EAST PITTSBURGH (KDKA) — Both the eastbound and westbound lanes of Route 30 closed in East Pittsburgh starting Friday afternoon.
It just keeps moving and slipping under gravity’s pull.
“We’ve definitely got some additional movement. It has not only dropped vertically, but it’s also moved laterally as well, so the whole hillside is continuing to move,” says PennDOT Maintenance Operation Engineer Michael Adams, P.E.
KDKA’s Amy Wadas Reports:
“It dropped another six to eight inches [Friday] morning,” says PennDOT District 11 Executive Cheryl Moon-Sirianni.
So the decision was made to shut off the eastbound traffic, totally closing Route 30 through East Pittsburgh.
“Because we don’t want any of the traveling public on this section of road, because we’re not sure what’s causing the slippage and the drop,” Adams said.
The biggest concern is the retaining wall halfway down the hillside that was constructed with the road in 1930 to hold up the dirt that the road sits on. The wall is vertically fractured and has been pushed out about three feet.
“We are concerned about that retaining wall because of the location of the apartment complex to the retaining wall,” Moon-Sirianni says. “We are going to be excavating right now behind the wall to remove the pressure on the wall to try and prevent failure.”
So the residents of the buildings closest to the retaining walls have been evacuated to area hotels.
Adams says the pipes and culverts in the area have all been checked and exonerated of any blame for the sinking road. He says it’s a rain-fueled landslide.
“[It’s] a little bit bigger than a normal landslide,” he said. “The normal ones we are used to are a couple hundred feet. This is much larger width and much deeper than originally anticipated,” he said.
Contractors with First Light will begin excavating the hillside in hopes of getting that pressure off that wall.
“That’s what we’re most concerned about — get the pressure off that wall,” Adams said.
Could the hillside completely collapse?
“It’s a risk, it’s absolutely a risk and that’s what we deal with on a daily basis with these landslides,” Adams said.
As the hillside was snapping trees and twigs, further indicating its movement, the cracks and splits in the asphalt and concrete continue to widen. The contractor estimates they will remove about 23,000 cubic yards of dirt before the rebuilding can begin. That process will start with shoring up the hillside and then filling it up to the road level. Then, a 300-foot section of the road will have to be rebuilt.
“This is gonna be a long-term closure, not a short-term by any means,” says Adams.
Define long term?
“It’s going to take a considerable amount of time,” he said.
Until then, 11,000 drivers every morning and 12,250 every afternoon will be forced to detour or find an alternative route.
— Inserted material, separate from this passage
Calculations on Cd1 Mg2 S3 Se1 Zn1 [Cm, No. 8] with DFT-PBEsol yield a bulk modulus K of 59 GPa.
With hybrid DFT (HSE06), we obtain for Rh1 Sn1 Sr1 [P4/nmm, No. 129] (+3% [110] uniaxial strain) a density of states N(E) averaged over approximately EF ± 0.2 eV of 0.673 states/eV per atom, a strain energy of 7.354 meV atom⁻¹ and a uniaxial tensile stress (negative in compression) of 1.979 GPa.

“This is terrible. McKeesport Bridge is down, now 30 is down. I don’t know what I’m going to do. This is crazy,” one driver said.
“It’s crazy. We didn’t know when we left work they were going to close the road going out. So it’s pretty insane that we got here, then all of a sudden, were stuck,” another driver said.
“I think it’s a mess. I think they need to get it fixed up fast,” said one driver. “I’ll probably find a different way.”
Eastbound drivers can follow the posted detour from Electric Avenue in North Braddock:
• From eastbound Route 30, all traffic will take the ramp to Electric Avenue toward East Pittsburgh/Turtle Creek
• Turn right onto Braddock Avenue
• Turn left onto East Pittsburgh McKeesport Boulevard
• Turn left onto Navy-Marine Corp Way
• Turn right onto eastbound Route 30
• End detour
Contractors went home for the night late Friday, but they will be working around the clock starting at 7 a.m. Saturday to begin fixing the problem.